[Problem statement] For each line of the listing below that contains the string "stress", copy the line.
Start of Dataset excerpts
Simulation summary

GeCdSeTe (P-6m2, #187), in the GeZnSeTe lattice by rev-vdW-DF2 => density of electronic states g(E) within roughly 0.2 eV on either side of the Fermi level 0.575 states/eV per atom
Pt<sub>3</sub>NiSi<sub>4</sub> (Pm, #6) by SevenNet-0 (machine-learned potential) (remark: without LO-TO splitting) => ω<sub>max</sub>(Γ) 359 cm⁻¹
α′-Ag3In (Pm-3m) by CHGNet 0.3.0 (machine-learned potential) (remark: without LO-TO splitting) => ω<sub>max</sub>(Γ) 105 cm⁻¹
Ni<sub>2</sub>AlAs (Pmc2<sub>1</sub>, #26), ε<sub>biax</sub> = +3% in the (100) plane, all other strains zero by PW91 => density of electronic states g(E) within roughly 0.2 eV on either side of the Fermi level 0.424 states/eV per atom, E<sub>strain</sub> 19.84 meV per atom, mean biaxial stress (tension positive) 7.195 GPa
BaFe<sub>2</sub>HfO<sub>6</sub> (R32, #155) by PBE (remark: not the ground state) => volume per atom 11.9 Å³/atom
GaAlO<sub>3</sub> (R3c, #161), (0001) in-plane biaxial strain of +2.4% by GW (G0W0 from PBE) => calculated lowest direct band-gap energy E<sub>dir</sub> 5.569 eV; vs measured: GaAlO3 (alloy, R-3c): band gap = 6.45 eV (film, XPS energy-loss onset)
ordered K<sub>2</sub>Zn<sub>0.5</sub>Hg<sub>0.5</sub>Cl<sub>4</sub> (Pm, #6) by HSE06@PBE => calculated band gap 4.46 eV
ordered GaP<sub>0.8</sub>As<sub>0.2</sub> (R3m, #160), uniaxial strain ∥ [1-100]: +1.6%, transverse dimensions constant by PBEsol => directional harmonic mean hole mass ⟨1/m<sub>h</sub>*⟩⁻¹ 0.184 mₑ, E<sub>strain</sub> 2.544 meV per atom, longitudinal stress in uniaxial tension (+) or compression (−) 2.444 GPa
MoCo<sub>2</sub>Al (Fm-3m, #225), uniaxial strain ε = +3% along [001] by r2SCAN => magnetic moment 0.74 μB per atom
ordered Ti<sub>2</sub>In<sub>0.5</sub>Al<sub>0.5</sub>N (P-6m2, #187) by PBEsol => volume per atom 13.5 Å³/atom
PbHgSSe (P3m1, #156), under 2 GPa pressure by PBE => volume per atom 32.0 Å³/atom
Y<sub>4</sub>Sb<sub>2</sub>Te<sub>3</sub> (P-43m, #215) by PBE => enthalpy of formation -0.77 eV atom⁻¹
InGa3O6 (R-3), R-3 order with 12% unlike pairs by PBEsol => volume per atom 10.5 Å³/atom
3C-SiC (F-43m), -3% biaxial strain in the (111) plane by PBEsol => electron band mass 0.29 mₑ; vs measured: unstrained SiC (zincblende, F-43m): electron mass = 0.31 m_e
high quartz (SiO<sub>2</sub>) by non-SCC DFTB (tight binding) => E − E(I-4m2) -6.33 meV per atom
SnP (I4mm) by PBEsol+D3(BJ) => density of electronic states g(E) within roughly 0.2 eV on either side of the Fermi level 0.259 states/eV per atom, avg. Fermi velocity v<sub>F</sub> 13.19 10⁵ m/s
In2GaAlN4 (I-4), +3% biaxial strain in the (001) plane, other dimensions held by SevenNet-0+D3(BJ) (machine-learned potential) => E<sub>strain</sub> 25.07 meV per atom, mean biaxial stress (tension positive) 9.533 GPa
LaLuO<sub>3</sub> (P3m1, #156), (0001) in-plane biaxial strain of +1% by MACE-MPA-0+D3(BJ) (machine-learned potential) => E<sub>strain</sub> 2.155 meV per atom, mean biaxial stress (tension positive) 2.380 GPa
BaSrCd4Si4 (Cm) by PET-OMat-S (machine-learned potential) => volume per atom 24.0 Å³/atom
WAlN2 (P3m1), +1.5% biaxial strain in the (0001) plane by PBE => a 3.042 Å, c lattice constant 5.754 Å, density ρ 8.600 g cm⁻³, average nearest-neighbor distance 1.917 Å, shortest Al–neighbor distance in the first coordination shell 1.865 Å, longest Al–neighbour distance in the first coordination sphere 1.894 Å
ordered InP<sub>0.5</sub>As<sub>0.5</sub> (P-4m2, #115), shear strain of +6.75% between the [001] and [100] directions by PBEsol => lowest optical-branch frequency at the BZ center (negative for an imaginary mode) 55.07 cm⁻¹
ordered CoNiGe<sub>0.5</sub>Si<sub>1.5</sub> (Pm, #6) by revPBE => density of electronic states g(E) within roughly 0.2 eV on either side of the Fermi level 0.356 states/eV per atom
wurtzite ZnS by MACE-MPA-0 (machine-learned potential) => C44 26.19 GPa, ν (Hill average) 0.304, longitudinal sound velocity v<sub>l</sub> (polycrystalline) 5.238 km s⁻¹, speed of sound (shear waves, polycrystal) 2.780 km s⁻¹, θ<sub>D</sub> from elastic constants 339.2 K; vs measured: C44 = 28.6 GPa, Poisson's ratio = 0.31 (single crystal); ZnS (F-43m): longitudinal speed of sound = 5.4 km/s (from the elastic moduli and density); ZnS (phase not stated): Debye temperature = 315 K (calorimetric, low-temperature limit); ZnS (sphalerite, F-43m): transverse speed of sound = 2.56 km/s (mean value for mineral)
CoFe (R-3m, #166) by RPBE => density of electronic states g(E) within roughly 0.4 eV on either side of the Fermi level 1.111 states/eV per atom, degree of spin polarisation around E<sub>F</sub> -42.85 %, maximum site-projected spin moment 2.489 Bohr magnetons; vs measured: CoFe (ordered CsCl type, Pm-3m): ordered moment = 3.05 μB (for Fe, approximate)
End of Dataset excerpts
[Exercise solution]
Ni<sub>2</sub>AlAs (Pmc2<sub>1</sub>, #26), ε<sub>biax</sub> = +3% in the (100) plane, all other strains zero by PW91 => density of electronic states g(E) within roughly 0.2 eV on either side of the Fermi level 0.424 states/eV per atom, E<sub>strain</sub> 19.84 meV per atom, mean biaxial stress (tension positive) 7.195 GPa
ordered GaP<sub>0.8</sub>As<sub>0.2</sub> (R3m, #160), uniaxial strain ∥ [1-100]: +1.6%, transverse dimensions constant by PBEsol => directional harmonic mean hole mass ⟨1/m<sub>h</sub>*⟩⁻¹ 0.184 mₑ, E<sub>strain</sub> 2.544 meV per atom, longitudinal stress in uniaxial tension (+) or compression (−) 2.444 GPa
In2GaAlN4 (I-4), +3% biaxial strain in the (001) plane, other dimensions held by SevenNet-0+D3(BJ) (machine-learned potential) => E<sub>strain</sub> 25.07 meV per atom, mean biaxial stress (tension positive) 9.533 GPa
LaLuO<sub>3</sub> (P3m1, #156), (0001) in-plane biaxial strain of +1% by MACE-MPA-0+D3(BJ) (machine-learned potential) => E<sub>strain</sub> 2.155 meV per atom, mean biaxial stress (tension positive) 2.380 GPa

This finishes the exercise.